**ABOUT THIS EXERCISE:** Output only the lines from the start of the entries through the line holding "Eu2PdSi3 in P6/mmm". Each line must match the original exactly.

**TASK DATA:**
————————

DFT results

Pu2USr3P6 in C2/m by r2SCAN+rVV10 -> heat of formation -1.36 eV atom⁻¹
Pb3CoLa5 in P63/mcm by r2SCAN -> heat of formation -0.60 eV atom⁻¹
TaZrB3 in Cmcm by r2SCAN -> heat of formation -0.96 eV atom⁻¹
Bi6PbBa3Se13 in P21/m by r2SCAN+rVV10 -> heat of formation -1.01 eV atom⁻¹
Cs4RhO5 in I4 by r2SCAN -> heat of formation -1.21 eV atom⁻¹
SrPdO(AsO4) in C2/c by r2SCAN -> heat of formation -1.66 eV atom⁻¹
In3PdLa4 in P4/mmm by r2SCAN -> heat of formation -0.66 eV atom⁻¹
Eu2PdSi3 in P6/mmm by r2SCAN -> heat of formation -0.81 eV atom⁻¹
SrCa7Mn7CrO21 in P1 by r2SCAN+U -> heat of formation -2.56 eV atom⁻¹
Mn2SO5H2 in Pnma by r2SCAN+U -> heat of formation -1.59 eV atom⁻¹
NiY2 in Pnma by r2SCAN -> heat of formation -0.24 eV atom⁻¹
Mg2Zr in Cmcm by r2SCAN -> heat of formation 0.06 eV atom⁻¹
YAu6Sn in C2/m by r2SCAN -> heat of formation -0.37 eV atom⁻¹
Fr2HgF4 in I4/mmm by r2SCAN -> heat of formation -2.36 eV atom⁻¹
Ti2IrSe6 in C2/m by r2SCAN+rVV10 -> heat of formation -0.97 eV atom⁻¹
Li2H4TeO6 in C2/c by r2SCAN+rVV10 -> heat of formation -1.44 eV atom⁻¹
Rh3Y2Ca in P4/mmm by r2SCAN -> heat of formation -0.72 eV atom⁻¹
Cr4RhIr3 in Pmma by r2SCAN -> heat of formation -0.21 eV atom⁻¹
MnRh3In2 in P-3m1 by r2SCAN -> heat of formation -0.54 eV atom⁻¹
Ga2ZnCu6 in C2/m by r2SCAN -> heat of formation -0.08 eV atom⁻¹
SrAl2Se4 in Cccm by r2SCAN+rVV10 -> heat of formation -1.47 eV atom⁻¹
W3Ta4Ti in Pmmm by r2SCAN -> heat of formation -0.06 eV atom⁻¹
Pt4RhRu4 in I4/mmm by r2SCAN -> heat of formation -0.03 eV atom⁻¹
CuPr4LiO8 in Cmmm by r2SCAN -> heat of formation -2.94 eV atom⁻¹
Cu2K2CsF7 in I4/mmm by r2SCAN -> heat of formation -2.43 eV atom⁻¹
skutterudite Os4CeAs12 by r2SCAN -> heat of formation -0.43 eV atom⁻¹
Pd2Ca3Ge7 in Cmmm by r2SCAN -> heat of formation -0.48 eV atom⁻¹
La10Ge3Te3 in P-62m by r2SCAN -> heat of formation -1.07 eV atom⁻¹
Rh9Ni2Fe in P4/mmm by r2SCAN -> heat of formation -0.02 eV atom⁻¹
Co3Ni2Ir2 in C2/m by r2SCAN -> heat of formation 0.04 eV atom⁻¹
TiMg in P4/nmm by r2SCAN -> heat of formation 0.03 eV atom⁻¹
PtCeBr6 in C2/m by r2SCAN+rVV10 -> heat of formation -1.14 eV atom⁻¹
Computed values

formula	functional	remark	maximum zone-center phonon frequency (no LO-TO splitting) [cm-1]	experiment
xenotime ErPO<sub>4</sub>	r2SCAN+rVV10	without LO-TO splitting	1071	highest zone-centre phonon = 1060 cm⁻¹ (single crystal, 295 K, polarised Raman scattering)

clean Ru(0001) surface versus an a-SiO2 surface with 4.1 OH groups per nm², initial uptake of tricarbonyl(trimethylenemethane)ruthenium after the inhibitor iodoethane (100 Pa; a full layer wherever it stays), precursor at 10 Pa / transition-state theory on rev-vdW-DF2//r²SCAN+rVV10 (no better than guessing on published processes) (remark: this method missed its lab check on sticking probabilities; first steps on ideal surfaces, not a film's selectivity; one patch of a glass that a learned potential made; the reference surface relaxed to a lower form; the slab has a lower form; this approach missed its lab check on selectivity; uptake on Ru(0001) is rough) / log10 of the ratio of the uptake rate on Ru(0001) to that on SiO2 at 150 °C: -5.0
Computed values

diamond cubic Si [Fd-3m], Sb on Si's site next to interstitial O, charge +1, C1 but nearly Cs symmetry, atom: the defect's O, with 2 Si as neighbours by r2SCAN → bond angle Si-O-Si 170 degrees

* CsCl-type RhHf: rev-vdW-DF2 magnetic moment 0.00 μB/atom
* Fe₂B₂O₅ in P-1, triclinic: AM05 (remark: in its own antiferromagnetic order) magnetic moment 0.00 μB/atom
* L21 AlMnCu₂: DFT (r2SCAN) magnetic moment 0.94 μB/atom [measured: net moment = 0.9 μB/atom (roughly, at 4 K, by vibrating-sample magnetometry, on single crystals)]
* A15 Nb₃Ge in Pm-3n, cubic: DFT (PBE) magnetic moment 0.00 μB/atom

Computed values

- gas-phase C6F14 fragmenting into CF3CF2CFCF2CF2CF3 and atomic fluorine, parent molecule: perfluorohexane: PBE0-D3(BJ)//ωB97X-D3(BJ) (remark: not checked against measurements) bond dissociation energy at 0 K 4.61 eV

{"compound": "N atom adsorbed on bare NiAl(110)", "system": "areal density of adsorbates: 1.08 nm⁻²", "method": "r2SCAN+rVV10", "remark": "a bond of the surface opens", "shortest N(adsorbate)-Al(surface) bond length [Å]": 1.94, "shortest N(adsorbate)-Ni(surface) bond length [Å]": 1.86}
{"compound": "Me-amd adsorbed on Al/Rh-terminated RhAl(110)", "system": "Me-amd: N,N'-dimethylacetamidinate", "method": "rev-vdW-DF2", "shortest adsorbate-to-substrate N–Al bond distance [Å]": 1.93, "shortest adsorbate-to-substrate N–Rh bond distance [Å]": 2.14, "longest C-N bond length in the adsorbate [Å]": 1.46, "adsorbate C–C bond length [Å]": 1.51}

Simulation summary

cubic Sc3HfN4 (Pm-3m) by r2SCAN → total magnetic moment per atom 0.00 μB/atom
MgPt2Ga2 (P-3m1) by r²SCAN+rVV10 → total magnetic moment per atom 0.00 μB/atom
double perovskite Sr2FeMoO6 (I4/m) by r2SCAN → total magnetic moment per atom 0.40 μB/atom [experimental value: saturation moment per atom = 0.35 μB (B-site ordered double perovskite, powder, 5 K, SQUID magnetometry)]
rhombohedral Zr10Ni10Cu3Sn4Bi9 (R3) by r2SCAN → total magnetic moment per atom 0.00 μB/atom
tetragonal InTe (I4/mcm) by r²SCAN+rVV10 → total magnetic moment per atom 0.00 μB/atom
orthorhombic BaMgTaN3 (Cmcm) by r2SCAN → total magnetic moment per atom 0.00 μB/atom
Ca2Pd6Al (Fm-3m) by r2SCAN → total magnetic moment per atom 0.00 μB/atom
tetragonal MgIn (I4_1/a) by r2SCAN → total magnetic moment per atom 0.00 μB/atom
BaFe2N2 (Ibam) by r2SCAN → total magnetic moment per atom 0.00 μB/atom
hexagonal CoIrAl6 (P-6m2) by r2SCAN → total magnetic moment per atom 0.00 μB/atom
BaSnP2S6 (P21) by r2SCAN → total magnetic moment per atom 0.00 μB/atom
Li4ON2 (Imm2) by PBEsol → total magnetic moment per atom 0.00 μB/atom
NiAs-type MgTe (P6_3/mmc) by HSEsol → total magnetic moment per atom 0.00 μB/atom
monoclinic Ga2AlV3O12 (C2/m) by r²SCAN+U → total magnetic moment per atom 0.00 μB/atom
tetragonal Ta6Nb4O7 (P4/mmm) by r2SCAN → total magnetic moment per atom 0.00 μB/atom
cubic MnNbTe (F-43m) by r²SCAN+rVV10 → total magnetic moment per atom 0.00 μB/atom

DFT results

We ran r2SCAN+U on Li2GaMoO4 (Cc) and found that its largest atom-resolved magnetic moment is 1.62 μB, its net magnetization is 0.00 T and its energy gain of the FM state over the most stable alternative spin configuration is -445 meV per magnetic atom.
When Bi2FeGaO6 (C2/m) is calculated with r2SCAN+U, the volume is 14.3 Å³ per atom.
Computed values

| Crystal | System | Method | Remark | Result |
|---|---|---|---|---|
| Me-amd* + SiH3* formation from SiH3N(C(CH3)(NCH3))(CH3)* on a (111)-oriented Cu surface | Me-amd: N,N'-dimethylacetamidinate | rev-vdW-DF2 | not checked against measurements | reaction energy with each species adsorbed separately -0.13 eV |
| the reaction WO2* → WO* + O* on W(110) | - | RPBE//rev-vdW-DF2 | this method puts whole depositions too far uphill | reaction energy with each species adsorbed separately 0.31 eV |
| bare Ru(0001) | reaction [C4H7O]* + HfCp(NMe2)3 → NMe2* + [C4H7O]Hf(C5H5)(NMe2)2* (HfCp(NMe2)3 = (cyclopentadienyl)tris(dimethylamido)hafnium) at a full inhibitor layer of butanal (bound by butanal → C4H7O* + ½ H2; 3.8 per nm²), less one molecule per cell,, 1.57 nm² cell | r2SCAN+rVV10 | not checked against measurements | E(adsorbed products) − E(separated reactants) -1.42 eV |
| elementary step CH3CCH* → CH2CCH* + H* at the N/Ti-terminated (100) surface of TiN | - | r2SCAN+rVV10//rev-vdW-DF2 | not checked against measurements | reaction energy with each species adsorbed separately -0.07 eV |
| step Al(N(CH3)3)* → Al* + N(CH3)3* on the (110) face of RhAl, Al/Rh-terminated | - | r2SCAN+rVV10//rev-vdW-DF2 | this method puts whole depositions too far uphill | reaction energy with each species adsorbed separately 0.62 eV |
| the reaction NH3* + O* → NH2* + OH* on Mo(110) precovered with 8.0 O per nm² | 1.12 nm² cell | rev-vdW-DF2 | not checked against measurements | reaction energy with each species adsorbed separately 0.29 eV |
| SiH3SiH2SiH2(ads) → SiH3SiH2(ads) + SiH2(ads) on Mo3Si(110) with Si termination | - | optB88-vdW//rev-vdW-DF2 | not checked against measurements; an adsorbate has partly split | reaction energy with each species adsorbed separately -0.83 eV |
| OH-terminated amorphous SiO2 (4.1 OH nm⁻²) | reaction OH* + aniline → NHPh* + H2O, 1.45 nm² cell | ωB97M-V//r2SCAN+rVV10 | not checked against measurements; one patch of a glass that a learned potential made; the gaseous product is hardly bound there; the slab has a lower form | E(adsorbed products) − E(separated reactants) 0.38 eV |
| Si2N2O in non-crystalline form | reaction Si-O + H2O → Si-OH + H-O of one molecule with one Si-O bond, lowest found in a search over such bonds | PBE0-D3(BJ) on r2SCAN+rVV10 geometries | the same calculation in r2SCAN+rVV10 missed its lab check on reaction energies; a learned potential made the glass | E(product) − E(empty glass) − E(free molecule) -0.92 eV |
| fragmentation of a C6 chain adsorbed on Rh(211) into surface-bound CCCC and C2 | chain-C6: a chain of bare carbon atoms | r2SCAN+rVV10//rev-vdW-DF2 | not checked against measurements; the slab's lower magnetic state isn't used | reaction energy with each species adsorbed separately -0.84 eV |
| NH2/H-terminated Si(100)-(2×1) (one of each per dimer, all NH2 on the same side of the dimer row) | reaction N-H* + SiMe3(NMe2) → N-SiMe3* + HNMe2 (SiMe3(NMe2) = (dimethylamino)trimethylsilane), 1.18 nm² cell | rev-vdW-DF2//r2SCAN+rVV10 | not checked against measurements | E(adsorbed products) − E(separated reactants) -0.70 eV; ΔEr for non-interacting reactants going to non-interacting products -0.31 eV; E_des of the gaseous product 0.39 eV |
| reaction of Al(CH3CH(CH2)CH3)3I* with TaI4* to form Al(CH3CH(CH2)CH3)2I* and Ta(CH3CH(CH2)CH3)I4* on aluminum-terminated Al3Ta(110) | - | rev-vdW-DF2 | this method puts whole depositions too far uphill | reaction energy with each species adsorbed separately 0.69 eV |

PBEsol gives hexagonal NbN in P63mc a density of electronic states g(E) within roughly 0.2 eV on either side of the Fermi level of 0.291 states/eV per atom, a Fermi velocity averaged over the Fermi surface of 3.309 10⁵ m/s and a ΔE relative to the B1 phase of 288.5 meV per atom.
LDA gives MoReSe4 in P-6m2 a density of electronic states g(E) within roughly 0.2 eV on either side of the Fermi level of 0.528 states/eV per atom.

[DFT (PBEsol)] intermetallic RuCu2Co2 (I4/mmm, No. 139): magnetic moment = 0.62 μB/atom
[DFT (PBE)] WVS2Se2 (P-6m2): magnetic moment = 0.11 μB/atom
[DFT (PBE)] BaCaVO4 (barium calcium vanadium oxide) (I4mm, No. 107), -1.5% (100) biaxial strain: magnetic moment = 0.12 μB/atom
[DFT (PBE)] L10 FeNi, under 1.5 GPa pressure: magnetic moment = 1.63 μB/atom [experiment: Fe0.5Ni0.5 (alloy, Fm-3m) at ambient pressure: saturation moment per atom 1.56 μB (single crystal, 300 K, disordered, volume magnetization)]
[DFT (PBE)] Ru3MnO8 (C2/m), +1.5% biaxial strain in the (001) plane: magnetic moment = 0.15 μB/atom
[hybrid DFT (HSE06)] dilithium iron tetrachloride (Cmmm, No. 65): magnetic moment = 0.57 μB/atom
[DFT (PBE)] NbCrCN (R3m, No. 160): magnetic moment = 0.47 μB/atom
[BLYP] NbVO4 (niobium vanadium oxide) (I-4m2, No. 119): magnetic moment = 0.31 μB/atom
[BLYP] intermetallic PdFe (P-6m2, No. 187): magnetic moment = 1.60 μB/atom [experiment: Fe0.5Pd0.5 (alloy, Fm-3m): saturation moment per atom 1.604 μB]
[DFT (PBE)] intermetallic RhCo (P-3m1, No. 164), uniaxial ε_[11-20] = +1%, ε⊥ = 0: magnetic moment = 0.00 μB/atom
[WC] Fe2CoNi5 (Pmmm), -1.6% biaxial strain in the (100) plane: magnetic moment = 1.30 μB/atom
[DFT (LDA)] VSbO3 (P4mm) (remark: not the ground state): magnetic moment = 0.00 μB/atom
[DFT (PBEsol)] MgGd2Ge2 (magnesium gadolinium germanide) (P4/mbm, No. 127), +0.5% (100) biaxial strain: magnetic moment = 2.83 μB/atom
[DFT (LDA)] LaMnSi (lanthanum manganese silicide) (P4/nmm, No. 129), ferromagnetic (001) sheets with alternating magnetization: magnetic moment = 0.00 μB/atom [experiment: LaMnSi (PbFCl type, P4/nmm): saturation moment per atom 0.08 μB]
[DFT (PBE)] intermetallic Fe2Ni (P-3m1, No. 164), -1.2% (0001) biaxial strain: magnetic moment = 1.93 μB/atom
[DFT (LDA)] C14 Laves phase Fe2Nb (P6_3/mmc, No. 194), -4.5% biaxial strain parallel to (0001), zero out-of-plane strain: magnetic moment = 0.13 μB/atom
[WC] manganese mononitride (I-4m2, No. 119), +1.5% (001) biaxial strain: magnetic moment = 0.00 μB/atom
[DFT (PBE)] intermetallic MnFeCoNi (Pmmm, No. 47): magnetic moment = 2.15 μB/atom [experiment: MnFeCoNi (fcc, Fm-3m): saturation moment per atom 0.19 μB (as-cast, not at 0 K)]
[hybrid DFT (HSE06)] Na4CrPtF12 (sodium chromium platinum fluoride) (R-3m, No. 166): magnetic moment = 0.11 μB/atom
[DFT (r2SCAN)] intermetallic MnFeNi6 (P4/mmm, No. 123): magnetic moment = 1.32 μB/atom
[rev-vdW-DF2] VSnS2Se2 (P3m1), on the lattice of NbSnS2Se2: magnetic moment = 0.17 μB/atom
[PW91] intermetallic AuMn (Pm-3m, No. 221) (remark: not the ground state): magnetic moment = 2.03 μB/atom
[DFT (PBEsol)] Co3Cu3Cd2N2 (cobalt copper cadmium nitride) (P-4m2, No. 115), +0.8% (001) biaxial strain: magnetic moment = 0.19 μB/atom
[DFT (r2SCAN)] intermetallic LaMnZn2 (P4/mmm, No. 123), -1.5% (001) biaxial strain: magnetic moment = 0.90 μB/atom
[hybrid DFT (HSE06)] NiAlF5 (nickel aluminum fluoride) (C2/m, No. 12), +1.6% (001) biaxial strain: magnetic moment = 0.00 μB/atom
[DFT (PBE)] intermetallic CoMn (Pm-3m, No. 221): magnetic moment = 2.01 μB/atom
[DFT (PBEsol)] PbTi2NbO6 (lead titanium niobium oxide) (P4/mmm, No. 123): magnetic moment = 0.00 μB/atom
[revPBE] cobaltous bromide, two-dimensional crystal, uniaxial strain εxx = +1.6%, x ∥ shortest lattice vector: magnetic moment = 1.00 μB/atom
[DFT (PBE)] CdCu5O6 (cadmium copper oxide) (P3m1, No. 156): magnetic moment = 0.16 μB/atom
[LDA (VWN)] γ′-Fe4C: magnetic moment = 1.58 μB/atom
[PW91] LaCrGe3 (lanthanum chromium germanide) (P6_3/mmc, No. 194), -3% (0001) biaxial strain: magnetic moment = 0.27 μB/atom [experiment: unstrained LaCrGe3 (hexagonal, P63/mmc): saturation moment per atom 0.25 μB]
[mBJ] CdCoTe2 (P-4m2): magnetic moment = 0.00 μB/atom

bare amorphous InGaZnO4, surface O atom (bonded to In, and to C and Al of the adsorbate; 0.7 Å above the adsorbate-free surface's top heavy atom) beside reacted AlMe2Cl (split into CH3AlCl (on O) and CH3 (on O)), coverage 0.86 per nm² by r2SCAN ΔSCF on r2SCAN+rVV10 geometries (remark: its lab check passed, but had no case like this; one small patch, and a learned potential made the glass; other products may be lower) => O 1s core-level binding energy (CLBE, from the surface's pre-adsorption vacuum level, aligned to one measured peak) 538.15 eV, O 1s binding energy shift relative to the substrate peak 2.11 eV, initial-state contribution to the O 1s core-level shift relative to the substrate peak 1.03 eV, relaxation contribution to the O 1s chemical shift with respect to the substrate peak 1.08 eV
am-SiO2 with a surface OH concentration of 4.1 per nm², surface O atom (bonded to H and Si, and to Hf of the adsorbate; 0.4 Å below the adsorbate-free surface's top heavy atom) beside intact adsorbed HfF4, surface coverage 0.69 nm⁻² by HSE06 ΔSCF on r2SCAN+rVV10 geometries (remark: its lab check passed, but had no case like this; one small patch, and a learned potential made the glass; the surface is metastable, as it has a lower form) => O 1s core-level binding energy (CLBE, from the surface's pre-adsorption vacuum level, aligned to one measured peak) 539.74 eV, O 1s binding energy shift relative to the substrate peak 1.57 eV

DFT results

At the PBE level, CuRh2O4 (space group Fd-3m) (remark: doubtful) shows a D(E) averaged from about 0.4 eV below to about 0.4 eV above E_F of 0.643 states/eV per atom and a spin polarisation of the electronic states near the Fermi level of -29.09 %. According to PBEsol, hexagonal CoFeSn2 (space group P6/mmm) has a D(E) averaged from about 0.4 eV below to about 0.4 eV above E_F of 0.887 states/eV per atom, a spin polarisation of the electronic states near the Fermi level of -12.27 % and a largest local spin magnetic moment μ_spin of 1.976 μ_B. At the r2SCAN level, cubic NiPdRh4S8 (space group F-43m) shows a D(E) averaged from about 0.4 eV below to about 0.4 eV above E_F of 0.608 states/eV per atom. At the PBEsol level, trigonal C6NbTa4Ti (space group P3m1) shows a D(E) averaged from about 0.4 eV below to about 0.4 eV above E_F of 0.315 states/eV per atom. At the LDA level, orthorhombic GePt2Si (space group Pmc2_1) (-0.75% [010] uniaxial strain) shows a D(E) averaged from about 0.4 eV below to about 0.4 eV above E_F of 0.249 states/eV per atom, an E_strain of 0.603 meV per atom and an applied uniaxial stress (σ > 0 for tension) of -1.364 GPa. According to PBEsol, cubic FeNi2O4 (space group Fd-3m) ((001) in-plane biaxial strain of +0.8%) (remark: doubtful) has a D(E) averaged from about 0.4 eV below to about 0.4 eV above E_F of 0.818 states/eV per atom. At the PBE+D3(BJ) level, monoclinic Nb2S5Se2TeW2 (space group Pm) (under +3.38% shear between [010] and [100]) shows a D(E) averaged from about 0.4 eV below to about 0.4 eV above E_F of 0.340 states/eV per atom, an E_strain of 4.621 meV per atom and a shear stress τ of 2.183 GPa. According to LAK, tetragonal HfO8Ru2V (space group P-4m2) has a D(E) averaged from about 0.4 eV below to about 0.4 eV above E_F of 0.619 states/eV per atom. At the PBEsol level, rhombohedral Al8C5 (space group R-3m) shows a D(E) averaged from about 0.4 eV below to about 0.4 eV above E_F of 0.247 states/eV per atom. At the LDA level, orthorhombic AlB7P8 (space group Imm2) shows a D(E) averaged from about 0.4 eV below to about 0.4 eV above E_F of 0.054 states/eV per atom. According to LDA, orthorhombic CN3Ti8 (space group C222) (+3.6% biaxial strain parallel to (001), zero out-of-plane strain) has a D(E) averaged from about 0.4 eV below to about 0.4 eV above E_F of 0.533 states/eV per atom, an E_strain of 39.60 meV per atom and a half-trace of the in-plane stress tensor (compression negative) of 13.32 GPa. At the SCAN level, HfRu2IrO8 (space group C2/m) (+2.4% uniaxial strain along [100]) shows a D(E) averaged from about 0.4 eV below to about 0.4 eV above E_F of 0.590 states/eV per atom.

————————

**ANSWER FOR THIS EXERCISE:**
DFT results

Pu2USr3P6 in C2/m by r2SCAN+rVV10 -> heat of formation -1.36 eV atom⁻¹
Pb3CoLa5 in P63/mcm by r2SCAN -> heat of formation -0.60 eV atom⁻¹
TaZrB3 in Cmcm by r2SCAN -> heat of formation -0.96 eV atom⁻¹
Bi6PbBa3Se13 in P21/m by r2SCAN+rVV10 -> heat of formation -1.01 eV atom⁻¹
Cs4RhO5 in I4 by r2SCAN -> heat of formation -1.21 eV atom⁻¹
SrPdO(AsO4) in C2/c by r2SCAN -> heat of formation -1.66 eV atom⁻¹
In3PdLa4 in P4/mmm by r2SCAN -> heat of formation -0.66 eV atom⁻¹
Eu2PdSi3 in P6/mmm by r2SCAN -> heat of formation -0.81 eV atom⁻¹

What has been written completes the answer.